Katarzyna Krasnowska-Kieraś and Marcin Woliński. Parsing headed constituencies. In Nicoletta Calzolari, Min-Yen Kan, Veronique Hoste, Alessandro Lenci, Sakriani Sakti, and Nianwen Xue, editors, Proceedings of the 2024 Joint International Conference on Computational Linguistics, Language Resources and Evaluation (LREC-COLING 2024), pages 12633–12643, Torino, Italy, 2024. ELRA and ICCL.

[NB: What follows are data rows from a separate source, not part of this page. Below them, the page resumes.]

Simulation summary

crystal; symmetry; system; method; remark; ΔE_f [eV atom⁻¹]; experiment
trigonal ordered Mg₀.₂₅Zn₀.₇₅S₀.₆₂₅Se₀.₃₇₅; P3m1, no. 156; -; PET-OMat-S (machine-learned potential); -; -0.90; -
orthorhombic Al₇P₃AsSb₃; Imm2, no. 44; -; PBEsol; -; -0.12; -
La2PdAuAg4; P1; P1 order with 67% unlike pairs; PBEsol; -; -0.37; -
rhombohedral Sn₂TiSe₆; R3̄, no. 148; -; LDA; doubtful: it includes the strain energy of another functional's geometry; -0.55; -
Nb5Ir; Cmmm; -; MS2; doubtful: it includes the strain energy of another functional's geometry; -0.28; -
tetragonal In₃AuNd; I4mm, no. 107; -; r2SCAN; doubtful: it includes the strain energy of another functional's geometry; -0.58; -
monoclinic Pt₂PSb₂Cl; P2₁, no. 4; -; r2SCAN; -; -0.44; -
monoclinic CdAu₂SiS₃Se; Cm, no. 8; -; PBEsol+D3(BJ); doubtful: it includes the strain energy of another functional's geometry; -0.28; -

Datasets used in the paper

Installation

pip install http://mozart.ipipan.waw.pl/~kkrasnowska/Hydra/hydra-0.6-py3-none-any.whl

Dockerfile (recommended):

FROM tensorflow/tensorflow:2.10.0-gpu

RUN /usr/bin/python3 -m pip install --upgrade pip

RUN pip install http://mozart.ipipan.waw.pl/~kkrasnowska/Hydra/hydra-0.6-py3-none-any.whl

Usage

Set a limit for GPU memory usage (recommended):

>>> import tensorflow as tf

>>> GPU_MEM = 4*1024

>>> gpus = tf.config.list_physical_devices('GPU')
>>> if gpus:
...     try:
...         tf.config.set_logical_device_configuration(
...             gpus[0],
...             [tf.config.LogicalDeviceConfiguration(memory_limit=GPU_MEM)]
...         )
...         logical_gpus = tf.config.list_logical_devices('GPU')
...         print(len(gpus), "Physical GPUs,", len(logical_gpus), "Logical GPUs")
...     except RuntimeError as e:
...         print(e)

Import Hydra and load a model:

>>> from hydra import Hydra

>>> hydra_parser = Hydra.load('path/to/the/model/')

Parse some sentences:

>>> trees = hydra_parser.parse([
...    'Kot norweski jest bardzo inteligentny.',
...    'Przywiązuje się do właściciela i jego domu.'])
>>> trees[0].pretty_print()
[0] *ROOT[]
    [0] *S[]
        [0] NP[]
            [0] *NP[]
                [0] *N[]
                    [0] *('Kot', 'kot', 'subst:sg:nom:m2')[]
            [0] AdjP[]
                [0] *Adj[]
                    [0] *('norweski', 'norweski', 'adj:sg:nom:m2:pos')[]
        [0] *VP[]
            [0] *V[]
                [0] *('jest', 'być', 'fin:sg:ter:imperf')[]
        [0] AdjP[]
            [0] AdvP[]
                [0] *Adv[]
                    [0] *('bardzo', 'bardzo', 'adv:pos')[]
            [0] *AdjP[]
                [0] *Adj[]
                    [0] *('inteligentny', 'inteligentny', 'adj:sg:nom:m1:pos')[]
    [0] Punct[]
        [0] *('.', '.', 'interp')[]

For result in JSON format, use return_jsons=True:

>>> hydra_parser.parse('Przywiązuje się do właściciela i jego domu.', return_jsons=True)[0]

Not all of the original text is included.